The software-defined datacentre is best in moving to the Cloud, says VMware's Minhazuddin

29.05.2015
The software-defined datacentre should be the foundation of a business' Cloud journey, according to Cloud and software virtualisation company, VMware.

That was the key message from the company's product marketing senior director, Muneyb Minhazuddin, who was speaking at VMware's datacentre virtualisation and hybrid Cloud extensibility session at its Virtual Cloud Day 2015.

"There are other hardware-defined datacentres in solutions in the market, but they integrate and their value is in the hardware. So it doesn't help you scale that quickly because you're stuck with innovation in the hardware components," he said.

Minhazuddin claimed a software-defined datacentre doesn't limit a business' scalability. In addition, it allows scalability across multiple datacentres and in a hybrid Cloud environment that are more dynamic in nature.

"That's the kind of infrastructure a business needs going forward. This is a critical way for business win."

He also highlighted the multiple phases of maturity around this, as a software-defined datacentre is not something that businesses can create and deploy overnight. Minhazuddin suggested companies start with optimising compute environments.

"You get that by optimising your current footprint off your virtualisation platform. Once you do that, you free up a lot of resources that you can leverage. You can put up business critical applications, extending into software-defined storage, do storage on-premise, or extend into a hybrid Cloud environment. And then finally, you can move into virtualisation."

Read more:Liquid business environments are essential for company growth: VMware

Minhazuddin stated that with virtualisation, businesses will be able to instantiate an application instantly on top of a virtual, software-defined datacentre easily, and get the same economics as going with any Cloud provider.

"And the channel can get involved in this, by educating customers on how all the virtual machines sit together. We see a consumption model where businesses have applications that need to burst into the Cloud. So, in this case, the channel can maybe offer disaster recovery-as-a-service," he said.

Read more:CIOs still fear the Cloud: Red Hat

(www.arnnet.com.au)

▶ _Work instruction A_
Using the article on the software-defined datacentre, answer these questions in full sentences.
(i) At which event in 2015 did Muneyb Minhazuddin speak?
(ii) What does Minhazuddin suggest companies start with?
(iii) What does he say the channel can maybe offer?
▶ _Work instruction B_
Does the article on the software-defined datacentre agree with each statement below? Reply yes or no to each one, and quote the words that decide it.
(i) Minhazuddin claimed that a software-defined datacentre limits how far a business can scale.
(ii) A software-defined datacentre cannot be created and deployed overnight by businesses.
(iii) Minhazuddin is the product marketing senior director of VMware.

▶ _Data records_
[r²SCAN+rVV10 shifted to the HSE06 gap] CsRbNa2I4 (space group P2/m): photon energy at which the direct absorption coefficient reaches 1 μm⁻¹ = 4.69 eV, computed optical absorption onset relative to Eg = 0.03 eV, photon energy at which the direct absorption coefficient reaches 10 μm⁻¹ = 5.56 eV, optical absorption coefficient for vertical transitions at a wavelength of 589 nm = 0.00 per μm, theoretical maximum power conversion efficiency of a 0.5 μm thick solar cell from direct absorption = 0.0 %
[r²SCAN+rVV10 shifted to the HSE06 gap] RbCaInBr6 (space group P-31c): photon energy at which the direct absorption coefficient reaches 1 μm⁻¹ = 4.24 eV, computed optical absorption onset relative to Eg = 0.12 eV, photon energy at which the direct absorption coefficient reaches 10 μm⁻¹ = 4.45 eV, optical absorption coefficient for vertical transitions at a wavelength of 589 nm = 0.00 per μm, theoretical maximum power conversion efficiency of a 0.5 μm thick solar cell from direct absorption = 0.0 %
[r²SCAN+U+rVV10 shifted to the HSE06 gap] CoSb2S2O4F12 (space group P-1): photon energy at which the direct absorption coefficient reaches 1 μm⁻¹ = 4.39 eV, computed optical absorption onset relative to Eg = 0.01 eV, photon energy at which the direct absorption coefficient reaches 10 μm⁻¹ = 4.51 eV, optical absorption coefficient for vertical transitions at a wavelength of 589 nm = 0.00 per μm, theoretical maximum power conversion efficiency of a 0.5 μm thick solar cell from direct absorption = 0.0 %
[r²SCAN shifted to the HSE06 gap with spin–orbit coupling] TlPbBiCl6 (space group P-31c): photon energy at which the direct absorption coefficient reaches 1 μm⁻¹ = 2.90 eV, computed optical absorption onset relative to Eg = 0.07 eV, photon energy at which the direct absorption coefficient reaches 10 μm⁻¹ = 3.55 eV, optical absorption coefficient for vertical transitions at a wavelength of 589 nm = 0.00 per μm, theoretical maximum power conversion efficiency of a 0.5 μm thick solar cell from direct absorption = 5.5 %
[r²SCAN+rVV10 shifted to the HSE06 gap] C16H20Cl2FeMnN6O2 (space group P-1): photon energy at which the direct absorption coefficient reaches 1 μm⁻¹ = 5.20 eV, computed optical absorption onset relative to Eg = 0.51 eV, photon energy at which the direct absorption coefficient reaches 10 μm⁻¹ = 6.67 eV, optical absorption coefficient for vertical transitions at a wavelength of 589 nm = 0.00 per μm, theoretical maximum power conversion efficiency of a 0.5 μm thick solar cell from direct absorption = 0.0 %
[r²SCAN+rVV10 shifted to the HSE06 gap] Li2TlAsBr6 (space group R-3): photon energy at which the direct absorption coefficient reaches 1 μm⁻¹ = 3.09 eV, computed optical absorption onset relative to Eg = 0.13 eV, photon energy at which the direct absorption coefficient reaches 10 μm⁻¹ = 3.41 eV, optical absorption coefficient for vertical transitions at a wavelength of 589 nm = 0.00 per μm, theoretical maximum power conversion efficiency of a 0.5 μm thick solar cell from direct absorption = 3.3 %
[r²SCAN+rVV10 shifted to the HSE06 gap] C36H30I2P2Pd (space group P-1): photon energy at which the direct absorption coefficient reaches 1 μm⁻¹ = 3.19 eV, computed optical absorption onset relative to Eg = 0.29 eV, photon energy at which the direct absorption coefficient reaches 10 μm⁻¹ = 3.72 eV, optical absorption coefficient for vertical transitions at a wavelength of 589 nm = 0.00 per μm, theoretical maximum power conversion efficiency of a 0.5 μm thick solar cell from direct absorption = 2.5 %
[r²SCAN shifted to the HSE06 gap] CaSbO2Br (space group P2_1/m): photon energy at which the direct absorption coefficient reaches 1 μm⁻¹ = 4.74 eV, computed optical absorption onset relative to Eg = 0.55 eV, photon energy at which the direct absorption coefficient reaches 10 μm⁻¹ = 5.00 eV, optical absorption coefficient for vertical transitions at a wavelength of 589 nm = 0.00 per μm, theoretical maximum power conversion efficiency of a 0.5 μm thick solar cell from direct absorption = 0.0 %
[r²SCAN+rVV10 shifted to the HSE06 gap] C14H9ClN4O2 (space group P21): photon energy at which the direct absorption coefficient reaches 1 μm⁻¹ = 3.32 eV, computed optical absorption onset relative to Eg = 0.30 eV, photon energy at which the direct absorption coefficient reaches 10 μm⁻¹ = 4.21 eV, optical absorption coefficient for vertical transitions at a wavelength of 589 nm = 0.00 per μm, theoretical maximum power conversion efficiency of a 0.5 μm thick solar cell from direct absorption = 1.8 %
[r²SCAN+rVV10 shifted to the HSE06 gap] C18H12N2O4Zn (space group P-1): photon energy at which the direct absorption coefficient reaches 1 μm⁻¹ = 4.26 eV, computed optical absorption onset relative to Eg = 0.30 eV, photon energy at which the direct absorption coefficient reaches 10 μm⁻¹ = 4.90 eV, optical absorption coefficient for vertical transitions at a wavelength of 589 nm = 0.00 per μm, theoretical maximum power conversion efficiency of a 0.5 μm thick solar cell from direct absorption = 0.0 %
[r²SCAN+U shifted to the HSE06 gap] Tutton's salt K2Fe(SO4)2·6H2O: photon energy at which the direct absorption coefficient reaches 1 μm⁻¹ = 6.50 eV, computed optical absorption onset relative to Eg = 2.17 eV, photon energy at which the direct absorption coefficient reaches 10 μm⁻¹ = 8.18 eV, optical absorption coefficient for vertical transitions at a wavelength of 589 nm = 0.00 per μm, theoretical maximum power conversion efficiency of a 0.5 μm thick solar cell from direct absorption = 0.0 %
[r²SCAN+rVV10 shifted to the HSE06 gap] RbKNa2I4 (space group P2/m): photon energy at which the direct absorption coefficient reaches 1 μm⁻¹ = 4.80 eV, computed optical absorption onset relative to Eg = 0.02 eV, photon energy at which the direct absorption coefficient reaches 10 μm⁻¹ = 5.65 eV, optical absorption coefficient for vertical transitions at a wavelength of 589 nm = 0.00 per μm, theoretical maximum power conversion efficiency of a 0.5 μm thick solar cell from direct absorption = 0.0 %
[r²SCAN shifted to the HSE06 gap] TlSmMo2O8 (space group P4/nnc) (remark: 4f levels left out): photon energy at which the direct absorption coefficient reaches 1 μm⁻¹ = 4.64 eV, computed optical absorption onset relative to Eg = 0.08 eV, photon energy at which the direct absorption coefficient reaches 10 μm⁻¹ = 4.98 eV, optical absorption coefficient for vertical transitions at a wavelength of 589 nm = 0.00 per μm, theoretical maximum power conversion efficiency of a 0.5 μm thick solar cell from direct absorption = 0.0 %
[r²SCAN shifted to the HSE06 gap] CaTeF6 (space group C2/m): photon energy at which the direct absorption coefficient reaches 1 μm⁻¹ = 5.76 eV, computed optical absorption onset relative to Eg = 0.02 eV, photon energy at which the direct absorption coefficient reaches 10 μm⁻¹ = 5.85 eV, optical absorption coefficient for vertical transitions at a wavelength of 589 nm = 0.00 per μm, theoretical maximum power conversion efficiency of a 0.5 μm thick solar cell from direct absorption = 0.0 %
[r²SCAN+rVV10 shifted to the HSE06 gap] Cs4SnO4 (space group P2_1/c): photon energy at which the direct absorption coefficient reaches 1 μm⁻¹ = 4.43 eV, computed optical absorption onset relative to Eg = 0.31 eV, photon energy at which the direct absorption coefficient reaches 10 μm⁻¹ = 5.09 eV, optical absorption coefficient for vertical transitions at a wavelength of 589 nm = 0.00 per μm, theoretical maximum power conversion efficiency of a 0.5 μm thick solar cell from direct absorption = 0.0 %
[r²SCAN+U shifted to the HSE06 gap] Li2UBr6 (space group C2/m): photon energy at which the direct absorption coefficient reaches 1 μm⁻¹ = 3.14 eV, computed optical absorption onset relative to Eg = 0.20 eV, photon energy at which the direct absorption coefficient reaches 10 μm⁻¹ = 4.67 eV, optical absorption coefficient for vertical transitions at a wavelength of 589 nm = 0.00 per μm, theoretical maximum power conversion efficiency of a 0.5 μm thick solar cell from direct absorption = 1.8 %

---

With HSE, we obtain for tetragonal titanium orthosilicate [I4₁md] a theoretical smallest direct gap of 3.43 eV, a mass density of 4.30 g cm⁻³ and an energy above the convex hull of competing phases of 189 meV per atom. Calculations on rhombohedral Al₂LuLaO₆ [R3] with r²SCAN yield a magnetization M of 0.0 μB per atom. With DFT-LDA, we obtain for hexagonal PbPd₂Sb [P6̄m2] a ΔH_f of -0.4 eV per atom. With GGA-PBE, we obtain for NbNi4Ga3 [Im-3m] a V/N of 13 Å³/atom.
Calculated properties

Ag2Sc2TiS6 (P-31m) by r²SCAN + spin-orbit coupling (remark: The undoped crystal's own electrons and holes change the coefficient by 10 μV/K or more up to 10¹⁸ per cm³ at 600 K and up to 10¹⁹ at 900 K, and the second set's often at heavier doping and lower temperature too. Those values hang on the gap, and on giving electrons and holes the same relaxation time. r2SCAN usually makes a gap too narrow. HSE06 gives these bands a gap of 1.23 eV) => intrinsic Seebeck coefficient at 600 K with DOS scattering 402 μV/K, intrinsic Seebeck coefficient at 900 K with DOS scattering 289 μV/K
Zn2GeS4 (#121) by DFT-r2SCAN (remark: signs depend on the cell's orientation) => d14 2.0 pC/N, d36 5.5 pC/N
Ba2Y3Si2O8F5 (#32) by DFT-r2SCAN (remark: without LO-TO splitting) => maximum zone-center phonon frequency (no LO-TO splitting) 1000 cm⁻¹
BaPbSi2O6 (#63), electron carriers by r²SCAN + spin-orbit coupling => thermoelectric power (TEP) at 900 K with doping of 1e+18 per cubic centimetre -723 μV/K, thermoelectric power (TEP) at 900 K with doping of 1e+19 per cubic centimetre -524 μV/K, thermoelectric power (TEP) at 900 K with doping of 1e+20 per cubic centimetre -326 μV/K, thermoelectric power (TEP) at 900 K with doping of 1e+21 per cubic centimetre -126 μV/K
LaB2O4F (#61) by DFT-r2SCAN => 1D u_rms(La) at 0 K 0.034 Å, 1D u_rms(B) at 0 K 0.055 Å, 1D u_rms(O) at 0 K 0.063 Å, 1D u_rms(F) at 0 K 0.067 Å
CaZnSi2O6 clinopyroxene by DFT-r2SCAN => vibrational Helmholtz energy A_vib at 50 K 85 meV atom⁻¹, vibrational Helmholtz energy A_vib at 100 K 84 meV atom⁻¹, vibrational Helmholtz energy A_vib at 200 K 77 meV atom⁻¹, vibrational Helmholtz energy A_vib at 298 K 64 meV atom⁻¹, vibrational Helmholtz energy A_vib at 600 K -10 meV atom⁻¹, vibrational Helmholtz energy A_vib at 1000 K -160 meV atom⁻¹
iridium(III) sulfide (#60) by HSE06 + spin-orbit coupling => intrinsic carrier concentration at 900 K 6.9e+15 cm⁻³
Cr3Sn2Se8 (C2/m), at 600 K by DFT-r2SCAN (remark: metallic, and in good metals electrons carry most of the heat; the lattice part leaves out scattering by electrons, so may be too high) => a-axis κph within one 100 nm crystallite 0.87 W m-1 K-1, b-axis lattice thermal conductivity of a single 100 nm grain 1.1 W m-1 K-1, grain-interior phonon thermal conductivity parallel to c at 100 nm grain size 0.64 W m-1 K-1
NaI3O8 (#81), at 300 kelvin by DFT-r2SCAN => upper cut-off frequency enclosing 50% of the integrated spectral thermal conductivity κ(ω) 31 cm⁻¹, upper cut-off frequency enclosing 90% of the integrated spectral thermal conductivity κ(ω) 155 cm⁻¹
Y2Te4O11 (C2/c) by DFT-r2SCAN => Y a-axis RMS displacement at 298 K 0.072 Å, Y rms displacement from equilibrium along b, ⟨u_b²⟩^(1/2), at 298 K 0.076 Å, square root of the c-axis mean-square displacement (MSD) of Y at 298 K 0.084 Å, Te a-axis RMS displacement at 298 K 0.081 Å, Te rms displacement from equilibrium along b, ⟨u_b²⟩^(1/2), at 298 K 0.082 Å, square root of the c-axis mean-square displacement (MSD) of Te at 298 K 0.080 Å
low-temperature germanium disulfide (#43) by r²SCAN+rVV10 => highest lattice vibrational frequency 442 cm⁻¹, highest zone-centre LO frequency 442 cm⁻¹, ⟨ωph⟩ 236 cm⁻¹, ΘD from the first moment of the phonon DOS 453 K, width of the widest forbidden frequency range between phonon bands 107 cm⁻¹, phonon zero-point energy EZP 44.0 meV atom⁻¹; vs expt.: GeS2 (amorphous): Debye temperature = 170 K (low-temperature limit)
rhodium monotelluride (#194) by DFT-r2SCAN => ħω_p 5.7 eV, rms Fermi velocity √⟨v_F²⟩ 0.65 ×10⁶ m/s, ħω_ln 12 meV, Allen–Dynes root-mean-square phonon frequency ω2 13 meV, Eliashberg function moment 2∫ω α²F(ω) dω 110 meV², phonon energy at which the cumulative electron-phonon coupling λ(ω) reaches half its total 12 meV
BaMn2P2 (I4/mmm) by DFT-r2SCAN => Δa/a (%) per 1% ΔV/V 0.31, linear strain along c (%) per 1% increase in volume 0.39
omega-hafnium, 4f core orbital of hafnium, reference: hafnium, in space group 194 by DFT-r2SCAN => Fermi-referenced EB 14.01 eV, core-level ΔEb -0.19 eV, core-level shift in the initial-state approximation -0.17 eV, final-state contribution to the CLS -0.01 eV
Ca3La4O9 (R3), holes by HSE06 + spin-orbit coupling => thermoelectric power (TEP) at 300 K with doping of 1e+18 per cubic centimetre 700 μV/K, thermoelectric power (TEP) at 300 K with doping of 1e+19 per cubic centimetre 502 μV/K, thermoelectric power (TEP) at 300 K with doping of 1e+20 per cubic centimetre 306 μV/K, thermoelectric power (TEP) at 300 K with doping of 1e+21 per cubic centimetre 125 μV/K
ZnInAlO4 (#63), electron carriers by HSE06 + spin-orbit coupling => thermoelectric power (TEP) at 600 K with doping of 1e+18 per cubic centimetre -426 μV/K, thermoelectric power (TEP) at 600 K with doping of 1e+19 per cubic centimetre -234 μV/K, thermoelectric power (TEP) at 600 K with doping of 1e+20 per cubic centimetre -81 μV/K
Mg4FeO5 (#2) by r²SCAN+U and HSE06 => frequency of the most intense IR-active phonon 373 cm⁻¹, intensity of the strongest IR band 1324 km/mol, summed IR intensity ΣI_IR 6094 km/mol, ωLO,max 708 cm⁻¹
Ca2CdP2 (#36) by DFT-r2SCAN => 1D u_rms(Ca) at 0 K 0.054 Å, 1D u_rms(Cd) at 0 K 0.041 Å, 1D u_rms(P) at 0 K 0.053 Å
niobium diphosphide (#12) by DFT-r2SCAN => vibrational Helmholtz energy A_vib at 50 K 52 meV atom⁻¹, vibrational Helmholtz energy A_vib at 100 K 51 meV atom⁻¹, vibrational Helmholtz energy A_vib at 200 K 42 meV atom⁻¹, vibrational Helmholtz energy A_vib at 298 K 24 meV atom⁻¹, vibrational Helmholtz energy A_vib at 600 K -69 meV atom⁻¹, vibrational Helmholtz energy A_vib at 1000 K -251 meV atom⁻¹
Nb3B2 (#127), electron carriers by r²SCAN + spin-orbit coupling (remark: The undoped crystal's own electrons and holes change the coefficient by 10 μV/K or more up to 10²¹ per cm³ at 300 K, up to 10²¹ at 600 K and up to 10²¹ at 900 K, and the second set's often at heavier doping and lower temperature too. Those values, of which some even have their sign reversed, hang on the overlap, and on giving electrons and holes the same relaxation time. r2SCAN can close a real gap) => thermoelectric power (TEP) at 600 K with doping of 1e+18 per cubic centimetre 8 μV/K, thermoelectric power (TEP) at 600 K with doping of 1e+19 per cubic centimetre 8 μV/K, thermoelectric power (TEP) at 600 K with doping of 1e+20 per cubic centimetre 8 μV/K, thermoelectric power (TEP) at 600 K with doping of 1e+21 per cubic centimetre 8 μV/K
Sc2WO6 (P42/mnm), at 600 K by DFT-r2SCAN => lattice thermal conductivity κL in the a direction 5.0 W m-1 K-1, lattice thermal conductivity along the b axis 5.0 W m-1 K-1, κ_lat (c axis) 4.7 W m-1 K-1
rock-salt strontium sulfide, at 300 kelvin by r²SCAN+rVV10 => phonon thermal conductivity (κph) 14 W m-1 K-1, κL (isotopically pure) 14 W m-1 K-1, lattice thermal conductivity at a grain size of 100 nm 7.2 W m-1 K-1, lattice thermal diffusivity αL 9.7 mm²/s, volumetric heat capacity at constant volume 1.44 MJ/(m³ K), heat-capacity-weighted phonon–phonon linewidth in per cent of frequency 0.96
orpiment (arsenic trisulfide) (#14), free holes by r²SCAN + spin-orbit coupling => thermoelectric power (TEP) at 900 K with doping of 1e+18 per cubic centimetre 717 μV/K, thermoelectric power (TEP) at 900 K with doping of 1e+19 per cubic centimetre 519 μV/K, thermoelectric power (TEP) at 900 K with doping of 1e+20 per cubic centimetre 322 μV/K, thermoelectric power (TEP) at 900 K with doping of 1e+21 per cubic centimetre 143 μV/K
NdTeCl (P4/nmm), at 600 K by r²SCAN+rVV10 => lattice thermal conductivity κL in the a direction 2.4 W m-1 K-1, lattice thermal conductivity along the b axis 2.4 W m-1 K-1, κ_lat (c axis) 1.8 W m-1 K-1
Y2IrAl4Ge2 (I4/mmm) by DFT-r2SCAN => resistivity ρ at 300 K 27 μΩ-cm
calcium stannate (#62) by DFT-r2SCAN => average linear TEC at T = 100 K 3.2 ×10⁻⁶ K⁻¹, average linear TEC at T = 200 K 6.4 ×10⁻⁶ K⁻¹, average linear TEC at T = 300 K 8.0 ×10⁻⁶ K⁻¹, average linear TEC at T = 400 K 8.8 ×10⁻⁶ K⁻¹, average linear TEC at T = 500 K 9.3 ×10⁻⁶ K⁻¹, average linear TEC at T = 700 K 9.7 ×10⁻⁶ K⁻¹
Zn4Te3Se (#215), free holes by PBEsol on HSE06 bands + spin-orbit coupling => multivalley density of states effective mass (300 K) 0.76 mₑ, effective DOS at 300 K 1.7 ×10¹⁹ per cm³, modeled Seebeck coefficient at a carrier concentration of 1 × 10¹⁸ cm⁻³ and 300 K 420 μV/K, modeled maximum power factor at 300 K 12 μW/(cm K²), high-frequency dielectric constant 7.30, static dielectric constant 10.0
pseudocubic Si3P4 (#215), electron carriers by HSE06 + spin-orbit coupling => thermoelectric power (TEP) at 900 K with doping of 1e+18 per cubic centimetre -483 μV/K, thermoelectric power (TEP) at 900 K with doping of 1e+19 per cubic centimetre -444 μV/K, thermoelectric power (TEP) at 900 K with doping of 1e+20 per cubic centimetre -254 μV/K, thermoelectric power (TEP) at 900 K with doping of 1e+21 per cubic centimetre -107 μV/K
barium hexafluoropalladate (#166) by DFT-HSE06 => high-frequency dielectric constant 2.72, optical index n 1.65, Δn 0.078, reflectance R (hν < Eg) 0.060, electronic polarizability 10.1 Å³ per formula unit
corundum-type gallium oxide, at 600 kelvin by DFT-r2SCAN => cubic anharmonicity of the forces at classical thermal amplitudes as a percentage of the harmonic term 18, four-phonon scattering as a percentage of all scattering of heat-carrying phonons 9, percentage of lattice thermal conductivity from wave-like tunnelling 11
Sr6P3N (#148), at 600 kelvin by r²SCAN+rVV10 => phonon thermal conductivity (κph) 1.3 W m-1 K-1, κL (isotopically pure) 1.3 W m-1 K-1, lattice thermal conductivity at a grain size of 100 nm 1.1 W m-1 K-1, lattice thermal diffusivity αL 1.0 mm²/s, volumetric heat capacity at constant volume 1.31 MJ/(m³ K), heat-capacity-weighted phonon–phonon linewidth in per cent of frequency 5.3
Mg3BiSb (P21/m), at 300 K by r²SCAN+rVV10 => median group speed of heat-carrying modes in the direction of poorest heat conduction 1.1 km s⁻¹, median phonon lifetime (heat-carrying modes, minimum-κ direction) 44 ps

▶ _Written answer A_
(i) He spoke at VMware's Virtual Cloud Day 2015.
(ii) He suggests that companies start with optimising compute environments.
(iii) He says the channel can maybe offer disaster recovery-as-a-service.

▶ _Written answer B_
(i) No: "a software-defined datacentre doesn't limit a business' scalability".
(ii) Yes: "a software-defined datacentre is not something that businesses can create and deploy overnight".
(iii) Yes: "the company's product marketing senior director, Muneyb Minhazuddin".